22-04-2025
Panel discusses global power shifts, Western imperialism, Gaza conflict
An Egyptian navy in the Suez Canal on March 30, 2021 (AFP photo)
AMMAN — After the collapse of the Eastern Block in 1989, turbulent 1990s and even more turbulent 21st century, new geopolitical centres and their orbits are taking shape.
Both Democratic and Republican administrations continue the US 'expansionist' policies around the world, but new poles of power have emerged during the past two decades.
The war in Ukraine proved that Europe is not immune to full out military conflicts and after three years of a carnage it is still very difficult to predict the outcome.
One of the ongoing conflicts is going on in Gaza, where Israel for the second year in a row tries to ethnically cleanse the indigenous population by committing acts of genocide.
Gaza became the epicentre of the global resistance and the opposition dynamics of the globalisation that is dictated from the Western political centres.
"Israel 'has the right to attack' and the US is presumably support it," said a 'distinguished' fellow of the American University in Beirut and former editor-in-chief of The Jordan Times, Rami Khouri.
Khouri added that the conflict in Palestine has its history and continuation during decades. The international support is directed towards Palestinian equal rights and for the two-state solution.
A panel titled " Shifting Paradigms: Emerging Powers and the New Multipolarity" recently gathered regional and international pundits specialised in Globalisation. The event was organised by the Colombia Global Centres Istanbul and Amman.
Khouri maintains that the reason why the Palestinian struggle gains more international support is that many nations on the Global South understand what happens under a colonial imperial system because they experienced it in many ways.
Historical markers are unavoidable as imperial colonial dynamics persist.
Regarding the previous US administration, Turkish Professor Soli Ozel said that Bidenomics did not succeed because he could not bring back manufacturing to the US soil. Bidenomics could train the American workers to be more operational in an advance service economy.

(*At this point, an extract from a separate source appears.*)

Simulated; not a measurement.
{"formula": "C24H20BCs", "space_group": "I-42m", "property": "dielectric response", "method": {"name": "r²SCAN perturbation theory for the field, and r²SCAN+rVV10 finite displacements for the vibrations, at 0 K", "program": "dft", "known_error": "In our tests against measurements, in r²SCAN, electronic permittivities of main-group and closed-shell compounds were typically 4% too high (65 crystals), and static ones under 20 were 4% off (85, mostly measured at room temperature)."}, "notes": ["Harmonic stretches of bonds to H lie several per cent above the real ones.", "The indices and the reflectance, at normal incidence, hold well below the gap and above the vibrations, and the polarisability is by Clausius and Mossotti's relation. A single permittivity is a mean over directions, and the single index and the reflectance follow from the mean electronic permittivity. The principal indices are listed lowest first, and the birefringence is their spread.", "Tensors have x along a and y in the plane of a and b, and a Born tensor is that of the atom at its site's listed position, with a row for each direction of the field. An element's sites are numbered in the structure's order.", "The listed frequencies are harmonic, at Γ and transverse, with each degenerate set given once. Stability away from Γ wasn't calculated.", "The static permittivity is for a cell that keeps its shape, so it leaves out any part from a piezoelectric strain.", "The remaining notes are on the crystal's structure and ground state.", "The gap in r²SCAN+rVV10 is typically 20 to 30% too narrow, by our tests."], "values": {"static_permittivity": 2.91, "electronic_permittivity": 2.69, "ionic_permittivity": 0.22, "refractive_index": 1.64, "principal_refractive_indices": [1.628, 1.645, 1.645], "birefringence": 0.018, "reflectance_below_the_gap": 0.059, "electronic_polarisability_Å3_per_formula_unit": 43.4, "static_permittivity_tensor": [[2.9, 0, 0], [0, 2.9, 0], [0, 0, 2.94]], "electronic_permittivity_tensor": [[2.71, 0, 0], [0, 2.71, 0], [0, 0, 2.65]], "born_charges_e": [{"site": "Cs", "mean": 1.05, "tensor": [[0.84, 0, 0], [0, 0.84, 0], [0, 0, 1.46]]}, {"site": "B", "mean": 0.7, "tensor": [[0.45, 0, 0], [0, 0.45, 0], [0, 0, 1.2]]}, {"site": "C1", "mean": -0.2, "tensor": [[-0.15, 0.21, -0.24], [0.21, -0.15, -0.24], [-0.23, -0.23, -0.3]]}, {"site": "C2", "mean": -0.17, "tensor": [[-0.18, -0.05, -0.11], [-0.05, -0.18, -0.11], [-0.04, -0.04, -0.16]]}, {"site": "C3", "mean": -0.13, "tensor": [[0.05, -0.29, -0.06], [-0.18, -0.17, 0.05], [-0.09, 0.05, -0.26]]}, {"site": "C4", "mean": -0.05, "tensor": [[-0.04, -0.09, -0.07], [-0.08, -0.01, -0.12], [-0.07, -0.12, -0.11]]}, {"site": "H1", "mean": 0.09, "tensor": [[0.07, 0.04, -0.07], [0.04, 0.07, -0.07], [-0.03, -0.03, 0.11]]}, {"site": "H2", "mean": 0.06, "tensor": [[-0.01, -0.04, 0.08], [-0.03, 0.06, 0.03], [0.1, 0.05, 0.14]]}, {"site": "H3", "mean": 0.04, "tensor": [[0.14, 0.09, 0.01], [0.13, -0.08, 0.15], [0, 0.14, 0.07]]}], "infrared_active_frequencies_cm-1": [59, 88, 102, 105, 125, 143, 223, 250, 272, 410, 473, 498, 610, 628, 638, 729, 734, 756, 763, 862, 871, 880, 938, 944, 994, 1012, 1013, 1014, 1015, 1046, 1046, 1092, 1135, 1166, 1174, 1198, 1201, 1316, 1355, 1452, 1500, 1504, 1588, 1604, 1607, 3126, 3127, 3132, 3158, 3158, 3161, 3163, 3163], "permittivity_that_each_adds": [0.02, 0.02, 0.03, 0.04, 0.01, 0.01, 0.01, 0.01, 0.0, 0.0, 0.0, 0.0, 0.01, 0.0, 0.0, 0.01, 0.02, 0.02, 0.0, 0.0, 0.0, 0.0, 0.0, 0.0, 0.0, 0.0, 0.0, 0.0, 0.0, 0.0, 0.0, 0.0, 0.0, 0.0, 0.0, 0.0, 0.0, 0.0, 0.0, 0.0, 0.0, 0.0, 0.0, 0.0, 0.0, 0.0, 0.0, 0.0, 0.0, 0.0, 0.0, 0.0, 0.0], "other_optical_frequencies_cm-1": [70, 78, 96, 113, 148, 225, 244, 284, 315, 395, 416, 550, 631, 635, 681, 738, 795, 872, 882, 954, 987, 999, 1010, 1020, 1048, 1080, 1096, 1126, 1174, 1175, 1198, 1298, 1317, 1348, 1350, 1449, 1458, 1505, 1582, 1590, 1609, 3128, 3130, 3132, 3158, 3159, 3162, 3165], "highest_polar_longitudinal_frequency_cm-1": 3163}, "structure": {"cell": {"a": 11.036, "c": 8.295}, "sites": [["Cs", "2a", 0, 0, 0], ["B", "2b", 0, 0, 0.5], ["C", "8i", 0.0829, 0.0829, 0.3785], ["C", "8i", 0.2116, 0.2116, 0.1347], ["C", "16j", 0.0408, 0.1933, 0.3154], ["C", "16j", 0.1032, 0.2568, 0.1963], ["H", "8i", 0.2408, 0.2408, 0.5393], ["H", "16j", 0.0447, 0.2295, 0.6418], ["H", "16j", 0.0662, 0.341, 0.1496]], "relaxed_in": "r²SCAN+rVV10", "starting_structure": "a measured one from the Crystallography Open Database"}, "ground_state": {"method": "r²SCAN+rVV10", "program": "dft", "energy_above_hull_meV_per_atom": 133, "magnetic_order": "none"}, "notes_on_the_results": {"notes": ["Of the 0.22 that the ions add to the mean permittivity, 0.04 comes from the vibration at 105 cm⁻¹ (kinetic energy 66% Cs and 30% C), 0.03 from that at 102 cm⁻¹ (73% C, 16% Cs and 11% H) and 0.02 from that at 88 cm⁻¹ (81% C and 14% H). The polar vibrations' mean frequency, weighted by what each adds and taken over inverse squares, is 115 cm⁻¹.", "The lowest optical vibration's kinetic energy is 52% C and 43% Cs, and the highest one's 92% H.", "The remaining notes are on the crystal's structure and ground state.", "Its volume ends 6% smaller than in the measured structure from which it began. The calculation leaves out thermal and zero-point expansion."]}, "run_times": {"this_property": ["r²SCAN+rVV10 finite-difference Γ-point phonons with their ground state (46 atoms, 3×3×3 k-mesh): 3.7 min on 16 vCPUs (Intel Xeon).", "r²SCAN DFPT permittivity and Born charges with their ground state (46 atoms, 3×3×3 k-mesh, further k-points of its own for the field's response): 17 s on 16 vCPUs (AMD EPYC).", "Together these used 64 vCPU-minutes."]}}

'If the first revisionism is about the US no longer willing to be constrained by the rules and institutions that itself has set up. The second part of that revisionism is techno industry wanting to have no restrictions,' Ozel said.
'That's the reason for the US attack on the EU regulatory bodies," the professor underlined, adding that there is also intra-corporate struggle within the US society.
Regardless of their global roles, all political centres have their vulnerabilities and the difference between political systems is whose vulnerabilities are going to be better managed, Ozel said, noting that to approach Middle East as if it was a colonial playground is just not going to pay off.
After almost two years of constant killing of the Palestinians in Gaza, the US and Israel want to impose Pax Hebraica. Israeli forces are in Lebanon and Syria, and it seems that Zionists are not going to leave anytime soon but this occupation is not going to succeed on the long run, the Turkish expert said.
The British and French imperial projects in the Middle East had never worked said a British historian John Tooze, noting that in Lebanon, Palestine, Syria and Iraq it has been a zone in which imperial policy malfunctioned.
The Western order, which operated for the past five-six hundred years made moral claims but these claims have been buried in the Gaza ruble, Ozel stressed, adding that sheer violence is a norm of the so-called international order.
"Can Europe disassociate from the US?' Ozel asked, and rise as a moral power after being overlooked and silent. It would help establish a new world order and new balance where new actors will emerge or old actors will have different roles.
The post-Cold War world order was not in favour of Palestinians, underlined Ahmed Aboudouh, an associate fellow of the Chatham House Middle East and North Africa programme, adding that the two-state solution would take a place if the US adopted a different foreign policy model.
The more active role of other political centres in the world, instead of the US monopoly on the role of the mediator in the Palestinian struggle for an independent state, will happen in the future, Aboudouh said.